According to the opinion piece on guest speakers at Western, which recent lectures featured a former chairman of the American joint chiefs of staff?

*Quoted passage*
•••

Ruining academic debate

I love university. I love the beautiful Western girls that don't know I exist. I love cheap beer at The Spoke everyday. I love watching the Western football games. I used to love the guest speakers at Western.

That's right, I used to enjoy the guest speakers; but something has changed with the ones coming to Western.

Speakers are invited to Western in the spirit of sharing information and expanding minds. All of that is appropriate, isn't it? After all, universities tend to be bastions of critical thought and free speech.

Many speakers have come to Western in the same spirit universities stand for, such as the Canadian engineer that spoke about why the World Trade Center towers fell the way they did, or the recent Goodman lectures, which featured a former chairman of the American joint chiefs of staff.

The trend for some groups on campus is to invite more controversial speakers - which is great. Universities should push the envelope when dealing with sensitive issues because mainstream media does not offer the contentious points-of-view which spark thought and prompt discussion.

All of this becomes undermined when groups on campus begin competing with each other over political issues, for example, when controversial speakers are invited to lecture on campus just to prove a point for an interested group.

It seems two groups in particular are more concerned with furthering their causes by using guest speakers than actually creating academic debate.

The result is the loss of credibility for both sides of a conflict, as it lowers them to hurling mud at each other. With outside lecturers, these groups have turned lectures into political rallies in which members of the audience cheer or heckle the speakers or audience.

The flawed intentions behind inviting lecturers change their whole flavour and the lecture subjects. Instead of creating an atmosphere of comfort, these lectures, such as ones that deal with the Middle East conflict, create a tense environment where the audience feels they must choose sides.

The solution is not to begin censoring guest speakers from campus, but maybe groups should have the maturity to consider the merits of their reasons for inviting a speaker to give a lecture - otherwise this childish war of words will continue.

•••

*Dataset extract*

formula, case, functional, remark, minimum adsorbate–substrate bond length d(Cl–Ir) [Å], largest Cl(adsorbate)–Ir(surface) bond distance [Å], height h above the top non-H atom of the adsorbate-free slab [Å]
uncovered (111) face of iridium, "Cl atom (bonded to 3 Ir of the surface) of the adsorbed product of the step BCl3 → BCl2* + Cl*, 0.98 nm⁻² coverage", r2SCAN+rVV10, the product may have lower forms, 2.48, 2.49, 1.9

DFT results

* wurtzite-structure Al<sub>0.67</sub>Sc<sub>0.33</sub>N with 8.33% of its cation sites occupied by Y, stress-free, one quasi-random Al28Sc16Y4N48 cell: HSE (remark: this method missed its lab check) calculated band gap (counting any defect levels) 4.4 eV
* tetragonal (P42/nmc) ZrO2 with uncompensated vacancies on 1.56% of the O sites, clamped to the polar phase's (111) plane at +2% biaxial strain, in its own lowest orientation, Zr32O63 cell: HSE06 on r2SCAN+rVV10 geometries (remark: not checked against measurements) calculated band gap (counting any defect levels) 2.3 eV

•••

*Response below*
The Goodman lectures.